August is off-to-college month. For divorced parents, the joys and sorrows of a child leaving the nest are often compounded by the parents’ disagreement over their division of college expenses.
Last Spring’s decision of the Second Department in Yorke v. Yorke provides guidance. The parties are the parents of a child who entered college beginning in the Fall 2007 semester. By two 2007 orders, the father was directed to pay 83% of the college tuition for the subject child prior to March 2009, and 82% of the tuition thereafter.
Those orders provided that the father was not responsible for contributing towards the child’s room and board at college. This 2011 opinion did not discuss why room and board had been excluded, or the basis for the prospective (2009) change in the allocated percentages.
Instead, this 2010 Family Court, Orange County, proceeding involved only the calculation of the father’s share of tuition. At the heart of the dispute was the effect of the child’s financial aid package, both as it reduced the tuition expense, but also as it was required to be spread over the costs for room and board.

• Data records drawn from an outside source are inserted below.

Si -7.951 -5.42 10.357
Sr -11.534 -5.265 10.351
Si -3.315 2.993 10.409
As -9.116 -3.326 10.699
As -9.232 1.136 10.785
As -9.274 -7.26 10.874
Sr -11.494 -1.069 10.887
Sr -6.878 -1.018 10.875
As 0.037 1.136 10.922
As -4.385 5.098 10.861
As -4.565 1.135 10.983
Sr -6.843 3.184 10.953
As -9.275 5.241 11
Si -10.273 3.111 11.13
As -4.788 -3.355 11.183
Sr -2.462 -1.058 11.202
Si -12.596 3.256 11.264
Si -5.922 -5.444 11.561
Si -9.958 5.459 13.317
As -11.271 3.342 13.415
Sr -8.898 0.932 13.94
Sr -8.76 -3.097 13.955
As -6.555 -1.141 13.996
As -11.427 -1.364 14.075
Sr -4.381 1.066 14.143
Sr -12.262 -4.731 14.416
Sr -10.854 -0.93 17.175

Sr in place of one As atom (As23Si12Sr19, charge +2, atomic moments summing to 0.4 μB), relaxed in r2SCAN:
54
Lattice="0.6418 -8.4494 6.2528 0.6418 8.4494 6.2528 -13.218 0 6.2625" pbc="T T T"
Sr -1.15 0.649 1.753
As -0.469 5.114 4.616
Sr -7.63 -1.036 4.712
As -0.587 1.184 4.723
Sr -3 -0.977 4.787
As -5.367 1.159 4.77
Sr -2.969 3.156 4.779
As -0.746 -3.285 4.97
Si -1.943 -5.363 5.32
Si -6.031 5.38 7.3
Si -1.329 -2.979 7.35
As -2.32 -5.156 7.69
As -7.194 3.297 7.689
As -7.31 -1.284 7.828
Sr -0.43 5.222 7.8
Sr -4.943 -3.264 7.902
As -11.864 -1.262 7.888
As -2.659 -1.165 7.88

In the order appealed from, Family Court Judge Lori Currier Woods had deducted financial aid, including “Stafford” loans, prior to determining the father’s share of college costs for the child. The appellate court noted, however, that in determining the parents’ respective obligations towards the cost of college, a court should not take into account any college loans for which the student is responsible. Any loans for which the child is responsible is not to be deducted from college costs prior to determining the parents’ pro rata shares of those costs.
In addition, the Second Department held Judge Woods erred when she applied the scholarships, grants, and student loans for which the child is not responsible only against the tuition expense. Rather, the appellate court held, the financial aid package must be applied against tuition, room and board.

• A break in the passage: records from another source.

Relaxed point defects in Mn2N (Pbcn)

Each is one defect in a periodic cell, named by the atoms that it adds and removes. Nearby atoms may have rearranged, and its site needn't be the most stable one. Unless it was free, the lattice is the bulk crystal's, which may come from another functional.

O in place of one N atom (Mn64N31O, net moment 0.2 μB), relaxed in r2SCAN:
96
Lattice="-9.2814 5.7556 0.014 -18.5628 0 0 18.5628 -17.2425 9.9266" pbc="T T T"
Mn -17.396 0.649 0.408
Mn -12.774 0.691 0.423
Mn -8.125 0.693 0.432
Mn -3.495 0.681 0.433
Mn -22.046 3.568 0.435
Mn -17.355 3.612 0.409
Mn -12.755 3.557 0.437
Mn -8.112 3.562 0.436
N -11.629 -0.734 1.245
N -16.245 -0.75 1.262
N -6.952 -0.726 1.263
N -2.334 -0.749 1.253
N -13.91 2.132 1.265
N -9.27 2.139 1.264
N -4.626 2.136 1.262
O -18.569 2.178 1.278
Mn -15.097 -2.116 2.049
Mn -5.815 -2.109 2.047
Mn -1.178 -2.113 2.048
Mn -19.705 0.747 2.048
Mn -10.492 -2.057 2.085
Mn -15.062 0.763 2.055
Mn -10.423 0.773 2.054
Mn -5.777 0.773 2.058
Mn -12.74 -3.63 2.923
Mn -3.459 -3.629 2.925
Mn 1.181 -3.631 2.925
Mn -17.416 -0.759 2.936
Mn -3.502 -0.755 2.933
Mn -12.787 -0.746 2.937
Mn -8.137 -0.744 2.936
Mn -8.063 -3.614 2.985
N -11.596 -5.002 3.717
N -6.94 -5.019 3.718
N -2.309 -4.998 3.714
N 2.334 -4.998 3.718
N -18.573 -2.124 3.723
N -13.929 -2.126 3.722
N -9.287 -2.125 3.718
N -4.65 -2.123 3.723
Mn -10.434 -6.428 4.538
Mn -5.79 -6.44 4.547
Mn -1.148 -6.421 4.543
Mn 3.488 -6.429 4.54
Mn -15.087 -3.552 4.546
Mn -5.802 -3.55 4.546
Mn -1.167 -3.55 4.547
Mn -10.446 -3.555 4.551
Mn -8.113 -7.938 5.398
Mn -3.47 -7.941 5.395
Mn 1.162 -7.932 5.406
Mn 5.811 -7.941 5.396
Mn -12.77 -5.06 5.404
Mn -8.127 -5.062 5.409
Mn -3.487 -5.063 5.402
Mn 1.155 -5.056 5.405
N -4.628 -9.366 6.221
N 0.009 -9.364 6.223
N 4.649 -9.369 6.217
N 9.294 -9.365 6.22
N -11.612 -6.486 6.225
N -6.971 -6.488 6.231
N -2.331 -6.492 6.223
N 2.308 -6.486 6.227
Mn -5.78 -10.738 7.002
Mn -1.14 -10.738 7.01
Mn 3.498 -10.738 7.009
Mn 8.137 -10.735 7.003
Mn -10.461 -7.856 7.01
Mn -5.822 -7.862 7.019
Mn -1.182 -7.862 7.016
Mn 3.458 -7.861 7.012
Mn -3.498 -12.258 7.886
Mn 1.141 -12.254 7.892
Mn 5.777 -12.264 7.88
Mn 10.421 -12.26 7.884
Mn -8.106 -9.379 7.9
Mn -3.463 -9.377 7.895
Mn 1.177 -9.376 7.896
Mn 5.807 -9.382 7.89
N -4.656 -13.624 8.673
N -0.006 -13.631 8.692
N 4.626 -13.628 8.677
N 9.268 -13.625 8.676
N 6.954 -10.77 8.671
N -6.947 -10.747 8.674
N -2.308 -10.745 8.681
N 2.333 -10.743 8.684
Mn -1.235 -15.031 9.423
Mn 3.472 -15.052 9.508
Mn 8.112 -15.05 9.502
Mn 12.752 -15.049 9.501
Mn -5.789 -12.172 9.504
Mn -1.153 -12.167 9.51
Mn 3.507 -12.158 9.503
Mn 8.122 -12.18 9.503

B in place of one N atom (BMn64N31, net moment 0.8 μB), relaxed in r2SCAN:
96
Lattice="-9.2814 5.7556 0.014 -18.5628 0 0 18.5628 -17.2425 9.9266" pbc="T T T"
Mn -17.348 3.612 0.344
Mn -17.405 0.655 0.393
Mn -12.764 0.673 0.442
Mn -8.123 0.689 0.428
Mn -3.481 0.687 0.426
Mn -22.019 3.565 0.442
Mn -12.764 3.556 0.437
Mn -8.117 3.562 0.438
N -2.349 -0.769 1.25
N -11.594 -0.767 1.268
N -16.259 -0.743 1.254
N -6.972 -0.742 1.255
B -18.534 2.12 1.272
N -13.925 2.128 1.26
N -9.269 2.128 1.261
N -4.614 2.137 1.266
Mn -15.1 -2.112 2.044
Mn -5.826 -2.116 2.041
Mn -1.184 -2.127 2.049
Mn -5.777 0.766 2.048
Mn -10.438 -2.123 2.094
Mn -19.782 0.682 2.097
Mn -15.081 0.768 2.051
Mn -10.421 0.759 2.055
Mn -12.749 -3.63 2.936
Mn -3.47 -3.635 2.923
Mn 1.179 -3.629 2.922
Mn -12.783 -0.751 2.939
Mn -8.143 -0.752 2.92
Mn -3.507 -0.758 2.934
Mn -17.443 -0.728 2.92
Mn -8.116 -3.572 2.976
N -11.607 -5.004 3.735
N -6.969 -4.988 3.699
N -2.313 -4.998 3.714
N 2.333 -4.999 3.709
N -18.574 -2.122 3.713
N -13.942 -2.121 3.722
N -4.659 -2.128 3.718
N -9.293 -2.106 3.755
Mn -10.44 -6.44 4.55
Mn -5.803 -6.418 4.526
Mn -1.159 -6.426 4.539
Mn 3.485 -6.43 4.536
Mn -15.091 -3.553 4.549
Mn -1.165 -3.554 4.542
Mn -10.449 -3.562 4.551
Mn -5.805 -3.556 4.551
Mn -8.114 -7.931 5.383
Mn -3.48 -7.929 5.396
Mn 1.173 -7.94 5.405
Mn 5.804 -7.933 5.391
Mn -12.779 -5.062 5.406
Mn -3.486 -5.055 5.403
Mn 1.156 -5.056 5.395
Mn -8.133 -5.045 5.394
N -4.631 -9.363 6.221
N 0.006 -9.364 6.229
N 4.653 -9.361 6.221
N 9.298 -9.365 6.211
N -11.617 -6.486 6.234
N -6.976 -6.48 6.217
N -2.333 -6.485 6.23
N 2.311 -6.486 6.223
Mn -5.777 -10.738 7.008
Mn -1.148 -10.732 7.012
Mn 3.503 -10.736 7.004
Mn 8.144 -10.731 7.01
Mn -10.46 -7.862 6.998
Mn -5.82 -7.851 7.011
Mn -1.181 -7.855 7.019
Mn 3.466 -7.854 7.018
Mn -3.496 -12.252 7.895
Mn 10.426 -12.259 7.881
Mn 1.146 -12.23 7.873
Mn 5.787 -12.247 7.894
Mn -8.104 -9.382 7.888
Mn -3.458 -9.377 7.898
Mn 1.182 -9.368 7.896
Mn 5.821 -9.375 7.895
N 0.001 -13.61 8.649
N -4.643 -13.626 8.681
N 4.629 -13.619 8.676
N 9.267 -13.618 8.683
N -2.306 -10.751 8.693
N -6.943 -10.746 8.683
N 2.339 -10.734 8.679
N 6.992 -10.73 8.699
Mn 8.114 -15.052 9.502
Mn 12.765 -15.055 9.508
Mn -1.138 -15.027 9.485
Mn 3.47 -15.044 9.495
Mn -5.789 -12.178 9.512
Mn -1.145 -12.19 9.518
Mn 3.481 -12.172 9.508
Mn 8.145 -12.157 9.526

Se in place of one N atom (Mn64N31Se, net moment 0.6 μB), relaxed in r2SCAN:
96
Lattice="-9.2814 5.7556 0.014 -18.5628 0 0 18.5628 -17.2425 9.9266" pbc="T T T"
Mn -17.248 3.744 0.237
Mn -17.249 0.496 0.33
Mn -12.782 0.704 0.418
Mn -8.111 0.718 0.424
Mn -3.48 0.665 0.446
Mn -12.758 3.548 0.445
Mn -8.105 3.542 0.429
Mn -22.036 3.584 0.436
Se -18.699 2.098 1.127
N -16.196 -0.81 1.271
N -2.333 -0.784 1.253
N -11.645 -0.71 1.25
N -6.929 -0.695 1.254
N -23.151 2.137 1.271
N -13.928 2.132 1.262
N -9.271 2.133 1.264
Mn -5.822 -2.102 2.044
Mn -15.067 -2.148 2.07
Mn -1.183 -2.149 2.071
Mn -15.065 0.761 2.066
Mn -10.432 0.786 2.068
Mn -5.763 0.782 2.059
Mn -10.58 -1.944 2.262
Mn -19.782 0.497 2.289
Mn -3.474 -3.631 2.927
Mn 1.185 -3.644 2.919
Mn -17.398 -0.787 2.948
Mn -3.524 -0.777 2.944
Mn -8.141 -0.748 2.909
Mn -12.741 -3.646 2.961
Mn -12.816 -0.719 2.953
Mn -8.031 -3.576 3.1
N -6.937 -5.04 3.723
N -2.323 -4.989 3.726
N 2.338 -5.002 3.717
N -13.924 -2.135 3.737
N -4.668 -2.132 3.727
N 0.001 -2.146 3.726
N -11.644 -5.03 3.81
N -9.286 -2.094 3.784
Mn -5.784 -6.448 4.548
Mn 3.481 -6.434 4.541
Mn -5.806 -3.56 4.548
Mn -1.164 -3.562 4.544
Mn -10.435 -6.479 4.587
Mn -1.14 -6.382 4.577
Mn -15.089 -3.56 4.557
Mn -10.457 -3.556 4.575
Mn -8.097 -7.945 5.388
Mn -3.463 -7.937 5.403
Mn 1.158 -7.934 5.443
Mn 5.802 -7.944 5.396
Mn -12.803 -5.071 5.441
Mn -8.139 -5.066 5.41
Mn -3.491 -5.064 5.41
Mn 1.161 -5.062 5.395
N -4.631 -9.36 6.233
N 0.004 -9.369 6.236
N 4.625 -9.371 6.199
N 9.308 -9.378 6.196
N -11.621 -6.48 6.242
N -6.971 -6.491 6.221
N -2.332 -6.488 6.233
N 2.314 -6.485 6.221
Mn -10.45 -7.863 6.912
Mn -5.77 -10.749 6.99
Mn -1.149 -10.731 7.013
Mn 3.494 -10.747 6.997
Mn 8.137 -10.718 7.01
Mn -5.816 -7.855 7.023
Mn -1.182 -7.853 7.028
Mn 3.456 -7.861 7.013
Mn -3.484 -12.266 7.897
Mn 10.432 -12.28 7.877
Mn 1.15 -12.187 7.86
Mn 5.794 -12.248 7.887
Mn -8.107 -9.387 7.887
Mn -3.457 -9.367 7.901
Mn 1.179 -9.364 7.899
Mn 5.744 -9.408 7.852
N 0.003 -13.555 8.59
N -6.909 -10.757 8.642
N 4.645 -13.617 8.672
N 9.268 -13.63 8.68
N 13.91 -13.635 8.667
N -2.309 -10.74 8.685
N 2.347 -10.726 8.67
N 6.945 -10.748 8.671
Mn -1.422 -14.815 9.099
Mn 12.769 -15.055 9.51
Mn 3.482 -15.036 9.496
Mn 8.108 -15.045 9.506
Mn -5.753 -12.182 9.494
Mn -1.136 -12.136 9.525
Mn 3.543 -12.126 9.488
Mn 8.16 -12.146 9.511

H in place of one N atom (HMn64N31, net moment 0.1 μB), relaxed in r2SCAN:
96
Lattice="-9.2814 5.7556 0.014 -18.5628 0 0 18.5628 -17.2425 9.9266" pbc="T T T"
Mn -17.421 0.668 0.438
Mn -12.761 0.679 0.441
Mn -8.126 0.686 0.429
Mn -3.471 0.695 0.43
Mn -22.03 3.57 0.441
Mn -17.391 3.575 0.423
Mn -12.759 3.564 0.445
Mn -8.115 3.565 0.44
H -18.576 2.209 1.249
N -11.604 -0.76 1.265
N -16.251 -0.742 1.254
N -6.968 -0.74 1.255
N -2.333 -0.75 1.25
N -13.909 2.13 1.264
N -9.266 2.133 1.264
N -4.618 2.136 1.262
Mn -15.098 -2.113 2.048
Mn -5.828 -2.117 2.045
Mn -1.175 -2.115 2.049
Mn -19.704 0.762 2.041
Mn -5.778 0.766 2.047
Mn -10.43 -2.095 2.068
Mn -15.069 0.766 2.056
Mn -10.412 0.762 2.059
Mn -12.729 -3.622 2.922
Mn -8.123 -3.621 2.929
Mn -3.459 -3.628 2.926
Mn 1.184 -3.627 2.927
Mn -12.78 -0.751 2.944
Mn -8.132 -0.761 2.93
Mn -3.498 -0.751 2.929
Mn -17.431 -0.736 2.92
N -11.586 -4.998 3.707
N -6.964 -4.989 3.706
N -2.308 -4.997 3.715
N 2.335 -5.003 3.71
N -18.569 -2.122 3.719
N -13.933 -2.125 3.723
N -9.287 -2.125 3.727
N -4.65 -2.121 3.718
Mn -10.431 -6.428 4.539
Mn -5.796 -6.421 4.534
Mn -1.15 -6.424 4.541
Mn 3.491 -6.428 4.539
Mn -15.085 -3.554 4.546
Mn -10.444 -3.553 4.547
Mn -1.16 -3.551 4.548
Mn -5.805 -3.546 4.547
Mn -8.111 -7.937 5.395
Mn -3.475 -7.93 5.398
Mn 1.177 -7.939 5.397
Mn 5.811 -7.933 5.392
Mn -12.762 -5.051 5.396
Mn -8.132 -5.056 5.4
Mn -3.484 -5.055 5.402
Mn 1.159 -5.054 5.4
N -4.626 -9.365 6.221
N 0.011 -9.361 6.223
N 4.654 -9.363 6.219
N 9.3 -9.364 6.225
N -11.609 -6.48 6.227
N -6.973 -6.483 6.223
N -2.331 -6.485 6.229
N 2.313 -6.485 6.227
Mn -5.776 -10.735 7.01
Mn -1.138 -10.732 7.014
Mn 3.501 -10.735 7.008
Mn 8.143 -10.728 7.01
Mn -10.459 -7.855 7.01
Mn -5.819 -7.854 7.019
Mn -1.178 -7.856 7.015
Mn 3.466 -7.855 7.016
Mn -3.493 -12.254 7.89
Mn 1.142 -12.254 7.888
Mn 5.784 -12.253 7.889
Mn 10.427 -12.258 7.889
Mn -8.111 -9.384 7.919
Mn -3.457 -9.379 7.9
Mn 1.183 -9.371 7.897
Mn 5.821 -9.376 7.896
N -4.646 -13.626 8.677
N -0.002 -13.634 8.698
N 4.631 -13.623 8.682
N 9.27 -13.618 8.68
N -2.302 -10.75 8.692
N -6.942 -10.743 8.687
N 2.335 -10.744 8.683
N 6.987 -10.747 8.688
Mn 12.761 -15.054 9.503
Mn -1.175 -15.041 9.49
Mn 3.469 -15.046 9.506
Mn 8.116 -15.047 9.502
Mn -5.784 -12.17 9.505
Mn -1.151 -12.188 9.523
Mn 3.488 -12.172 9.509
Mn 8.134 -12.163 9.515

Si in place of one N atom (Mn64N31Si, net moment 0.4 μB), relaxed in r2SCAN:
96
Lattice="-9.2814 5.7556 0.014 -18.5628 0 0 18.5628 -17.2425 9.9266" pbc="T T T"
Mn -17.289 0.522 0.248
Mn -17.294 3.671 0.269
Mn -12.774 0.692 0.429
Mn -8.118 0.704 0.424
Mn -3.489 0.686 0.417
Mn -12.776 3.541 0.433
Mn -8.111 3.547 0.422
Mn -22.013 3.572 0.439
N -16.233 -0.775 1.247
N -2.372 -0.818 1.221
N -6.955 -0.723 1.242
N -11.623 -0.73 1.264
Si -18.555 2.014 1.349
N -23.167 2.141 1.265
N -13.94 2.124 1.259
N -9.27 2.133 1.261
Mn -5.818 -2.1 2.041
Mn -5.767 0.771 2.048
Mn -1.191 -2.151 2.069
Mn -15.089 -2.12 2.052
Mn -15.097 0.771 2.054
Mn -10.429 0.782 2.064
Mn -10.512 -1.996 2.215
Mn -19.958 0.513 2.204
Mn -12.75 -3.627 2.941
Mn -3.475 -3.634 2.919
Mn 1.185 -3.623 2.92
Mn -3.501 -0.761 2.94
Mn -17.491 -0.666 2.891
Mn -12.804 -0.725 2.948
Mn -8.147 -0.738 2.895
Mn -7.997 -3.476 3.197
N -6.943 -5.007 3.726
N -2.318 -4.982 3.725
N 2.338 -4.995 3.705
N -18.559 -2.113 3.709
N -13.935 -2.123 3.724
N -4.65 -2.123 3.717
N -11.641 -5.011 3.799
N -9.279 -2.058 3.819
Mn -5.8 -6.433 4.534
Mn 3.482 -6.436 4.522
Mn -10.437 -3.563 4.537
Mn -15.089 -3.549 4.55
Mn -1.155 -3.548 4.541
Mn -10.442 -6.464 4.577
Mn -1.151 -6.386 4.558
Mn -5.764 -3.565 4.562
Mn -8.107 -7.927 5.375
Mn -3.471 -7.925 5.395
Mn 5.813 -7.935 5.392
Mn -12.793 -5.074 5.432
Mn -3.479 -5.058 5.412
Mn -8.125 -5.04 5.422
Mn 1.168 -5.048 5.388
Mn 1.164 -7.926 5.473
N -4.622 -9.357 6.218
N 0.002 -9.37 6.239
N 4.659 -9.361 6.224
N 9.313 -9.366 6.201
N -11.612 -6.487 6.245
N -6.973 -6.48 6.22
N -2.33 -6.489 6.231
N 2.331 -6.475 6.208
Mn -5.759 -10.749 6.977
Mn -1.147 -10.734 7.016
Mn 3.511 -10.739 7.004
Mn 8.146 -10.725 6.999
Mn -10.454 -7.869 6.972
Mn -1.186 -7.856 7.032
Mn 3.475 -7.856 7.012
Mn -5.815 -7.85 7.01
Mn -3.484 -12.256 7.897
Mn 5.796 -12.251 7.89
Mn 10.434 -12.293 7.85
Mn 1.148 -12.208 7.867
Mn -8.095 -9.384 7.88
Mn -3.456 -9.378 7.897
Mn 1.184 -9.364 7.901
Mn 5.806 -9.382 7.883
N 0.008 -13.595 8.62
N -6.899 -10.761 8.62
N -4.631 -13.634 8.672
N 4.634 -13.62 8.666
N 9.263 -13.619 8.685
N -2.302 -10.749 8.691
N 2.346 -10.726 8.672
N 6.972 -10.748 8.672
Mn -1.243 -14.959 9.328
Mn 12.769 -15.053 9.507
Mn 3.472 -15.042 9.486
Mn 8.111 -15.049 9.501
Mn -5.754 -12.189 9.494
Mn -1.135 -12.173 9.532
Mn 3.505 -12.152 9.493
Mn 8.185 -12.117 9.548

C in place of one N atom (CMn64N31, net moment 0.3 μB), relaxed in r2SCAN:
96
Lattice="-9.2814 5.7556 0.014 -18.5628 0 0 18.5628 -17.2425 9.9266" pbc="T T T"
Mn -17.412 0.688 0.429
Mn -12.767 0.679 0.438
Mn -8.127 0.684 0.43
Mn -3.482 0.688 0.428
Mn -22.023 3.561 0.441
Mn -17.391 3.571 0.406
Mn -12.758 3.561 0.438
Mn -8.116 3.565 0.44
N -11.604 -0.752 1.263
N -2.338 -0.752 1.253
N -16.257 -0.741 1.256
N -6.98 -0.748 1.256
C -18.547 2.127 1.265
N -13.916 2.133 1.262
N -9.269 2.131 1.262
N -4.623 2.134 1.264
Mn -15.101 -2.112 2.044
Mn -5.822 -2.114 2.042
Mn -1.18 -2.117 2.046
Mn -5.781 0.764 2.049
Mn -10.443 -2.133 2.052
Mn -19.73 0.737 2.064
Mn -15.074 0.768 2.05
Mn -10.422 0.761 2.052
Mn -12.746 -3.631 2.93
Mn -8.119 -3.614 2.923
Mn -3.466 -3.633 2.924
Mn 1.179 -3.63 2.924
Mn -12.78 -0.755 2.933
Mn -8.141 -0.755 2.929
Mn -3.501 -0.753 2.932
Mn -17.429 -0.743 2.928
N -11.592 -5 3.718
N -6.958 -4.992 3.709
N -2.31 -5 3.713
N 2.332 -5 3.712
N -18.574 -2.122 3.717
N -13.938 -2.121 3.721
N -9.293 -2.118 3.733
N -4.655 -2.124 3.718
Mn -10.435 -6.431 4.541
Mn -5.799 -6.422 4.533
Mn -1.157 -6.43 4.539
Mn 3.486 -6.43 4.538
Mn -15.09 -3.551 4.548
Mn -10.449 -3.554 4.549
Mn -5.807 -3.554 4.547
Mn -1.166 -3.552 4.543
Mn -8.114 -7.933 5.39
Mn -3.477 -7.931 5.395
Mn 1.171 -7.938 5.395
Mn 5.806 -7.933 5.392
Mn -12.771 -5.057 5.402
Mn -8.13 -5.053 5.397
Mn -3.487 -5.055 5.402
Mn 1.155 -5.058 5.399
N -4.63 -9.363 6.22
N 0.011 -9.364 6.223
N 4.653 -9.361 6.22
N 9.295 -9.364 6.216
N -11.615 -6.486 6.229
N -6.975 -6.484 6.223
N -2.333 -6.485 6.229
N 2.31 -6.486 6.225
Mn -5.78 -10.735 7.011
Mn -1.144 -10.732 7.01
Mn 3.501 -10.733 7.007
Mn 8.142 -10.733 7.009
Mn -10.46 -7.858 7.008
Mn -5.821 -7.854 7.015
Mn -1.18 -7.855 7.017
Mn 3.464 -7.854 7.018
Mn -3.498 -12.251 7.891
Mn 10.423 -12.253 7.887
Mn 1.143 -12.244 7.884
Mn 5.784 -12.247 7.892
Mn -8.104 -9.377 7.893
Mn -3.461 -9.375 7.897
Mn 1.181 -9.372 7.896
Mn 5.822 -9.373 7.895
N -4.647 -13.623 8.68
N -0.009 -13.617 8.663
N 4.63 -13.62 8.678
N 9.269 -13.62 8.68
N -6.95 -10.745 8.689
N -2.308 -10.747 8.688
N 2.335 -10.742 8.683
N 6.986 -10.729 8.693
Mn 8.115 -15.052 9.502
Mn 12.76 -15.053 9.505
Mn -1.143 -15.045 9.518
Mn 3.471 -15.049 9.499
Mn -5.792 -12.176 9.512
Mn -1.151 -12.183 9.513
Mn 3.481 -12.177 9.511
Mn 8.134 -12.166 9.515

The court explained: First, the Family Court should have calculated the total cost of attending college, including tuition, and room and board. Next, it should have determined the percentage of that total cost which was covered by financial aid. That percentage should then have been applied to the tuition portion. Finally, the father’s share of the net tuition, after deducting the pro rata financial aid, should have been calculated based upon his percentage of responsibility.
Clarifying by example, the court explained that if tuition were $12,000 and room and board $8,000, totaling $20,000, and financial aid iwere $15,000, or 75% of the total college cost, the net tuition after pro rata financial aid would be $3,000 (the remaining 25% of the $12,000 tuition cost). The father’s pro rata tuition obligation should then be applied to that net allocated amount to determine his contribution to tuition.
The divorce practitioner might do well to specifically reference the Yorke decision when crafting the language of a settlement stipulation, much as the Majauskas decision (94 A.D.2d 494, 464 N.Y.S.2d 914 [4th Dept. 1983], affirmed 61 NY2d 481, 474 N.Y.S.2d 699 [1984]) is often referenced when dividing a pension. Indeed, specifically reciting the example might aid parents when applying their agreement.